We have conducted ablation studies for all the three sets of tasks (Door & key 16×16, Super Mario Bros sparse, Montezuma’s Revenge) to investigate: (1) the impact of a fast/slow reward decomposition, (2) the effect of the choice of the context creation method, (3) the influence of MS-SSIM (Eq 15) on our method, (4) the effect of using adaptive scaling factors as part of the intrinsic reward, and (5) the performance of FaSo on “noisy-TV” tasks.

5.1.1 Fast and slow reward decomposition

As described in Section 4, our method decomposes the curiosity reward into a fast reward and a slow reward. To isolate how much each reward contributes to our method, we show in Table 1 the performance of FaSo trained only with fast rewards (‘PPO+Fa(Cb-AE)’,‘PPO+Fa(Cb-VAE)’) and only with slow rewards (‘PPO+So(Cb-AE)’,‘PPO+So(Cb-VAE)’). In Table 1 we see that methods trained only with fast rewards tend to learn faster during early training, but are outperformed later by models guided using slow rewards. However, we found that only a slow reward model tends to provide similar rewards for the observations of a same region of the state space, resulting in an incomplete exploration. We also observe that PPO+FaSo achieves the highest performance which indicates that it takes advantage of the two reward streams to discover more efficient exploration strategies.

Table 1 Ablative performance comparisons on Door & key 16×16, Super Mario Bros sparse, and Montezuma’s Revenge

The advantages of a fast and slow reward decomposition become more noticeable in environments with sparse rewards, or harder exploration such as Montezuma’s revenge. Similarly to RND [11], our agents trained using a single intrinsic reward stream cannot explore all the rooms on Montezuma’s revenge. In the first stage, the agent has to pick keys and open two doors. Without long-time exploration, baseline models open the first easy doors to receive the associated rewards and therefore fail (i.e. local optima). On the other hand, slow rewards compensate for the loss of immediate reward (no door are open) to let the agent try more global exploration behaviors (e.g. save the keys for later). In Pitfall, similar behaviors can be observed: slow rewards encourage the agent to travel through tunnels, useful to later collect treasures (positive rewards.) Since tunnels are hard to explore and contain a lot of objects resulting in negative/deceptive rewards, baselines tend to stay in the jungle but cannot finish the level. Slow rewards balance negative rewards during early exploration to incentivize strategies that may result in larger rewards on a long-time horizon scale.

5.1.2 Choice of the context creation method

To see the potential benefits of using observations’ contexts rather original frames, we explore the performance of FaSo(Cb-VAE) with contexts created using the following strategies: downsample context, noisy context, original context (i.e. the context is the original observation, s = s) (Table 1). The agents trained with the original context method perform poorly. This behavior is expected since fast contexts and slow contexts are identical. It might also be related to the fact that PPO+FaSo(original) is more affected by small changes in the environment. However, for the other agents, using a context creation method (downsample or noisy) greatly improves the performance.

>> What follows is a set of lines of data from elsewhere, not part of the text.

Calculated properties

Within DFT-HSE06, Cd2Zn2TeSe3 [C2] is found to have a calculated least direct gap of 1.70 eV, a calculated band gap with spin-orbit coupling of 1.53 eV, a density of 5.47 g/cm³ and an energy above competing phases of 27 meV/atom.
Within DFT-HSE06, RbYBr4 [C2/c] is found to have a calculated least direct gap of 5.21 eV.
Within DFT-HSE06, CdBe4Te5 [I-4m2] is found to have a calculated least direct gap of 2.50 eV and a calculated band gap with spin-orbit coupling of 2.23 eV.
BaMg2S3 [Immm] was studied in DFT-HSE06, where its calculated least direct gap equals 3.31 eV.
DFT results

compound; symmetry; theory; theoretical band gap [eV]
Zr2Nb2CN3; No. 160; HSE06; 0.00
LiSn3BiTe5; No. 160; HSEsol; 0.51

First-principles data

We ran GGA-PBEsol on a (311)-oriented surface of face-centered cubic Pt (thickness t = 7.1 Å) and found that its surface energy is 2.22 J/m2. In experiments on Pt (Fm-3m), the mean surface energy is 2.28 J/m² (at the melting point).
When the (101) surface of Ag3Cu2 in P4/nmm (8.4 Å film) is calculated with GGA-PBEsol, the surface energy is 1.38 J/m2.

First-principles data

compound  symmetry  case  method  remark  result  measured
HfTi<sub>2</sub>C<sub>2</sub>N  #164  -  DFT-PBEsol  -  phonon-limited resistivity at 300 K 14.8 μΩ cm  -
GaAlN2  R-3m  -  DFT-PBEsol  -  volume 8.9 Å³ per atom  -
layered perovskite strontium orthotitanate  -  -3% biaxial strain in the (001) plane  DFT-PBEsol  -  strain normal to the (001) plane 2.080 %  -
Li<sub>8</sub>SeO<sub>3</sub>  #221  -  DFT-PBEsol  -  elastic Debye temperature 578.8 K  -
D022 tantalum trialuminide  -  -3.6% biaxial strain in the (110) plane  EAM (force field)  -  lowest optical phonon at the zone centre (negative if imaginary) 117.7 cm⁻¹  -
NaTlO<sub>2</sub>  #166  -1% biaxial strain in the (0001) plane  DFT-PBEsol  -  lattice constant a 3.334 Å; lattice constant c 16.61 Å; density 8.083 g/cm³; mean distance to the nearest neighbour 2.336 Å; shortest distance from Na to its first shell of neighbours 2.448 Å; longest distance from Na to its first shell of neighbours 2.448 Å  unstrained NaTlO2 (α-NaFeO2 type, R-3m): a = 3.35, c = 16.52 Å
cubic strontium fluoride  #225  -1.6% biaxial strain in the (001) plane  HSE06@PBE  -  calculated band gap 9.13 eV  -
CaCd<sub>2</sub>Sb<sub>2</sub>  #164  -  DFT-PBE  -  volume 29.3 Å³ per atom  volume = 28.44 Å³/atom (diffraction)
NbC  P63/mmc  on the lattice of NbN  DFT-PBEsol  -  resistivity from phonons at 300 K (in the basal plane) 39.52 μΩ cm; resistivity from phonons at 300 K (along c) 25.45 μΩ cm; electron-phonon coupling constant λ 1.092; electrons' mean free path at 300 K 2.707 nm  unstrained NbC (Fm-3m): resistivity = 19 μΩ cm, resistivity = 35 μΩ cm (295 K, handbook value), electron–phonon coupling constant = 0.72
beta-CuPd  -  -  DFT-PBEsol  -  electron-phonon coupling constant λ 0.114; electrons' mean free path at 300 K 27.32 nm  -
γ-TiCu  P4/nmm  +1% biaxial strain in the (001) plane  DFT-PBEsol  -  volume 13.9 Å³ per atom  unstrained TiCu (P4/nmm): volume = 14.22 Å³/atom (diffraction)
TaW2CN2  P-6m2  -  DFT-PBEsol  -  elastic constant C33 876.2 GPa; elastic constant C44 226.6 GPa; Drude plasma energy (mean over directions) 4.755 eV; Drude plasma energy (in the basal plane) 4.773 eV; Drude plasma energy (along c) 4.720 eV; resistivity times mean free path, ρλ (mean over directions) 12.26 10⁻¹⁶ Ω m²  -
W<sub>2</sub>GeSi  #187  -  DFT-PBEsol  -  density 12.85 g/cm³; mean distance to the nearest neighbour 2.515 Å; lattice constant a 3.139 Å; lattice constant c 7.093 Å; mean distance from the Ge site to its 6 nearest neighbours 2.576 Å  -
PbMgSeTe  #160  -  DFT-PBEsol  -  density 6.757 g/cm³; mean distance to the nearest neighbour 2.909 Å; lattice constant a 4.214 Å; lattice constant c 21.00 Å; mean distance from the Mg site to its 6 nearest neighbours 2.882 Å  -
barium zinc tungstate (Ba<sub>2</sub>ZnWO<sub>6</sub>)  #225  at 4 GPa  HSE06@PBE  -  calculated band gap 4.90 eV  -
aluminum arsenide (AlAs)  -  -  DFT-PBEsol  -  density 3.705 g/cm³; mean distance to the nearest neighbour 2.457 Å; lattice constant a 5.674 Å; mean distance from the As site to its 4 nearest neighbours 2.457 Å  density = 3.76 g/cm³ (zincblende, calculated from lattice parameter), a = 5.62 Å (zincblende, 298 K)
cadmium telluride (CdTe)  -  +1% biaxial strain in the (001) plane  DFT (LDA)  -  electron effective mass 0.05 electron masses  unstrained CdTe (F-43m): electron mass = 0.11 m_e (298 K)
yttrium disilicide (YSi<sub>2</sub>)  #191  -  rSCAN  doubtful  mean Fermi velocity 7.337 10⁵ m/s  -
copper (Cu)  -  +2% uniaxial strain along [111]  DFT-PBE  -  volume 12.0 Å³ per atom  unstrained Cu (Fm-3m): volume = 11.81 Å³/atom (diffraction)
HfZr2CN2  P3m1  -  DFT-PBEsol  -  bulk modulus 262 GPa  -
sodium chloride (NaCl)  -  +1.6% uniaxial strain along [110]  DFT-PBEsol  -  energy relative to the unstrained cell 0.429 meV/atom; uniaxial stress, positive in tension 0.547 GPa  -
NbRe<sub>2</sub>  #164  -  DFT (r2SCAN)  -  volume 15.7 Å³ per atom  -
cesium auride (CsAu)  #221  +0.5% biaxial strain in the (001) plane  rSCAN  -  energy relative to the unstrained cell 0.111 meV/atom; mean in-plane stress, positive in tension 0.115 GPa  -
CoAgAl<sub>3</sub>  #156  -  EAM (force field)  -  volume 16.9 Å³ per atom  -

When using noisy contexts, another question that arises is how to choose the noise position. We experimentally evaluate different strategies for choosing the position of the white noise region. The choice of the position has a relative importance on the intrinsic bonus and the state diversity. For example, if the noisy region falls on the background or on relevant regions of the images, the reconstruction task may become easier or more difficult.

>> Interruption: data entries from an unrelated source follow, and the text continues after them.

Compound & Symmetry & System & Functional & Remark & Result \\
\hline
ruthenium & P63/mmc & suspended (0001)-oriented film, 1.71 nm in thickness,, slab of 8 atomic layers, ordered F adlayer (7.9 atoms/nm²) on the top surface, 300 K, transport along [11-20] & RPBE on rescaled r2SCAN geometries & not checked against measurements & ballistic conductance per width 28.5 G₀/nm; ballistic conductance per cross-sectional area 1.28 ×10¹⁵ S/m²; ratio to the bulk's ballistic conductance per area 0.892; ratio to the bulk's conductivity (at the same constant relaxation time) 0.674; ratio to the clean film's ballistic conductance (along the same crystal direction) 0.859 \\
cobalt & Fm-3m & suspended (111)-oriented film, 1.4 nm in thickness,, number of atomic layers: 7, T: 300 K, transport axis: [10-1] & RPBE on rescaled PBEsol geometries & not checked against measurements & ballistic conductance per width 23.6 G₀/nm; ballistic conductance per cross-sectional area 1.28 ×10¹⁵ S/m²; ratio to the bulk's ballistic conductance per area 0.801; ratio to the bulk's conductivity (at the same constant relaxation time) 0.814; share of the ballistic conductance in the majority spin channel 41 % \\
cobalt aluminide & Pm-3m & suspended (100)-oriented film, 1.84 nm in thickness,, 13 atomic layers, Al-terminated on both sides, T = 300 K, transport along [010] & r2SCAN on rescaled PBEsol geometries & not checked against measurements & ballistic conductance per width (Fermi level shifted by -0.2 eV) 12.5 G₀/nm; ballistic conductance per width (Fermi level shifted by -0.1 eV) 12.4 G₀/nm; ballistic conductance per width (Fermi level shifted by +0.1 eV) 11.8 G₀/nm; ballistic conductance per width (Fermi level shifted by +0.2 eV) 13.8 G₀/nm \\
niobium arsenide & I41md & suspended (100)-oriented film, 0.69 nm in thickness,, slab of 4 atomic layers, ordered H adlayer (2.4 atoms/nm²) on the top surface, 300 K, transport along [010] & RPBE on rescaled r2SCAN geometries & not checked against measurements; a slightly lower magnetic state may exist & ballistic conductance per width (Fermi level shifted by -0.2 eV) 3.01 G₀/nm; ballistic conductance per width (Fermi level shifted by -0.1 eV) 3.18 G₀/nm; ballistic conductance per width (Fermi level shifted by +0.1 eV) 3.42 G₀/nm; ballistic conductance per width (Fermi level shifted by +0.2 eV) 2.68 G₀/nm \\
titanium monosilicide & Pnma & suspended (010)-oriented film, 1.09 nm in thickness,, number of atomic layers: 6, T: 300 K, transport axis: [001] & PBEsol on rescaled r2SCAN geometries & not checked against measurements & ballistic conductance per width (Fermi level shifted by -0.2 eV) 4.41 G₀/nm; ballistic conductance per width (Fermi level shifted by -0.1 eV) 3.33 G₀/nm; ballistic conductance per width (Fermi level shifted by +0.1 eV) 4.77 G₀/nm; ballistic conductance per width (Fermi level shifted by +0.2 eV) 5.50 G₀/nm \\
Os & P63/mmc & free-standing 1.19 nm thick (10-10) film, 10 atomic layers, both faces Os-terminated and cut 0.79 Å above the next layer, 300 K, current along [1-210] & PBEsol + non-self-consistent spin-orbit coupling on rescaled r2SCAN geometries & not checked against measurements; functionals differ widely on its moments & ballistic conductance per width (Fermi level shifted by -0.2 eV) 17.8 G₀/nm; ballistic conductance per width (Fermi level shifted by -0.1 eV) 18.4 G₀/nm; ballistic conductance per width (Fermi level shifted by +0.1 eV) 18.2 G₀/nm; ballistic conductance per width (Fermi level shifted by +0.2 eV) 18.4 G₀/nm \\
gold & Fm-3m & suspended (100)-oriented film, 3.1 nm in thickness,, number of atomic layers: 15, T: 300 K, transport axis: [001] & RPBE on rescaled r2SCAN geometries & not checked against measurements & ballistic conductance per width (Fermi level shifted by -0.2 eV) 32.4 G₀/nm; ballistic conductance per width (Fermi level shifted by -0.1 eV) 32.9 G₀/nm; ballistic conductance per width (Fermi level shifted by +0.1 eV) 33.0 G₀/nm; ballistic conductance per width (Fermi level shifted by +0.2 eV) 33.3 G₀/nm \\
ruthenium aluminide & Pm-3m & suspended (110)-oriented film, 1.05 nm in thickness,, number of atomic layers: 5, T: 300 K, transport axis: [001] & RPBE on rescaled r2SCAN geometries & not checked against measurements; functionals differ widely on its moments & ballistic conductance per width 15.4 G₀/nm; ballistic conductance per cross-sectional area 1.12 ×10¹⁵ S/m²; ratio to the bulk's ballistic conductance per area 0.901; ratio to the bulk's conductivity (at the same constant relaxation time) 0.655 \\
NiSi & Pnma & free-standing 1.84 nm thick (010) film, 11 atomic layers, 300 K, current along [100] & RPBE on rescaled r2SCAN geometries & not checked against measurements & ballistic conductance per width 14.2 G₀/nm; ballistic conductance per cross-sectional area 0.591 ×10¹⁵ S/m²; ratio to the bulk's ballistic conductance per area 0.927; ratio to the bulk's conductivity (at the same constant relaxation time) 0.680 \\
nickel monoaluminide & Pm-3m & suspended (110)-oriented film, 4.05 nm in thickness,, number of atomic layers: 20, T: 300 K, transport axis: [001] & PBEsol on rescaled r2SCAN geometries & not checked against measurements & ballistic conductance per width 48.6 G₀/nm; ballistic conductance per cross-sectional area 0.930 ×10¹⁵ S/m²; ratio to the bulk's ballistic conductance per area 0.935; ratio to the bulk's conductivity (at the same constant relaxation time) 0.822 \\
rhodium aluminide & Pm-3m & suspended (110)-oriented film, 1.47 nm in thickness,, number of atomic layers: 7, T: 300 K, transport axis: [001] & RPBE on rescaled r2SCAN geometries & not checked against measurements & ballistic conductance per width 11.0 G₀/nm; ballistic conductance per cross-sectional area 0.572 ×10¹⁵ S/m²; ratio to the bulk's ballistic conductance per area 1.19; ratio to the bulk's conductivity (at the same constant relaxation time) 1.02 \\
Rh & Fm-3m & free-standing 1.1 nm thick (111) film, 5 atomic layers, 300 K, current along [1-21] & r2SCAN & not checked against measurements; magnetic here, unlike the bulk, perhaps spuriously; functionals differ widely on its moments & ballistic conductance per width (Fermi level shifted by -0.2 eV) 25.0 G₀/nm; ballistic conductance per width (Fermi level shifted by -0.1 eV) 24.3 G₀/nm; ballistic conductance per width (Fermi level shifted by +0.1 eV) 25.3 G₀/nm; ballistic conductance per width (Fermi level shifted by +0.2 eV) 24.3 G₀/nm \\
tungsten & Im-3m & suspended (110)-oriented film, 0.67 nm in thickness,, slab of 3 atomic layers, ordered O adlayer (7 atoms/nm²) on the top surface, 300 K, transport along [1-1-1] & RPBE on rescaled r2SCAN geometries & not checked against measurements & ballistic conductance per width 8.01 G₀/nm; ballistic conductance per cross-sectional area 0.914 ×10¹⁵ S/m²; ratio to the bulk's ballistic conductance per area 1.06; ratio to the bulk's conductivity (at the same constant relaxation time) 0.599; ratio to the clean film's ballistic conductance (along the same crystal direction) 0.662 \\
cobalt monosilicide & P213 & suspended (100)-oriented film, 0.66 nm in thickness,, 12 atomic layers, both surfaces Co/Si-terminated and cut 0.87 Å above the next Co/Si plane, T = 300 K, transport along the lower-conductivity in-plane <100> direction & PBEsol on rescaled r2SCAN geometries & not checked against measurements; functionals differ widely on its moments & ballistic conductance per width 3.41 G₀/nm; ballistic conductance per cross-sectional area 0.402 ×10¹⁵ S/m²; ratio to the bulk's ballistic conductance per area 5.31; ratio to the bulk's conductivity (at the same constant relaxation time) 5.32; share of the ballistic conductance in the majority spin channel 55 % \\
nickel disilicide & Fm-3m & suspended (111)-oriented film, 0.62 nm in thickness,, [1-21] transport at 300 K, 6 atomic layers, two Si-terminated surfaces with an as-cut outer Si–Ni interlayer distance of 0.78 Å & r2SCAN & not checked against measurements; a slightly lower magnetic state may exist & ballistic conductance per width 4.95 G₀/nm; ballistic conductance per cross-sectional area 0.617 ×10¹⁵ S/m²; ratio to the bulk's ballistic conductance per area 1.08; ratio to the bulk's conductivity (at the same constant relaxation time) 1.02 \\
copper dialuminide & I4/mcm & suspended (110)-oriented film, 0.99 nm in thickness,, 9 atomic layers, Al termination on both faces, as-cut d12 = 1.35 Å to the subsurface Al layer, ordered F overlayer on the top face, coverage 4.9 atoms nm⁻², T = 300 K, I ∥ [001] & PBEsol on rescaled r2SCAN geometries & not checked against measurements & ballistic conductance per width (Fermi level shifted by -0.2 eV) 6.97 G₀/nm; ballistic conductance per width (Fermi level shifted by -0.1 eV) 7.50 G₀/nm; ballistic conductance per width (Fermi level shifted by +0.1 eV) 6.61 G₀/nm; ballistic conductance per width (Fermi level shifted by +0.2 eV) 6.24 G₀/nm \\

So far, the location is randomly chosen around the center of the frame (see Section 4.1.1). Apart from it we consider the following strategies:

  • full random: the location is randomly chosen within the frame without any constraint.

  • fixed: the white noise region is fixed and located in the center of the observation.

We report the performance (mean±std) of the proposed method trained with noisy contexts where the noise region is: randomly selected (random), within a radius from the center K/2 (noisy), and fixed (fixed). As shown in Table 1 (line 8-10), FaSo(noisy) learns considerably faster and better than the models trained with the other strategies. We also observe that FaSo(random) is more prone to outlier and more unstable than FaSo(noisy). On the other hand, reconstructing the image from fixed noisy contexts tends to not capture the novelty of states where small changes are located in the center of it.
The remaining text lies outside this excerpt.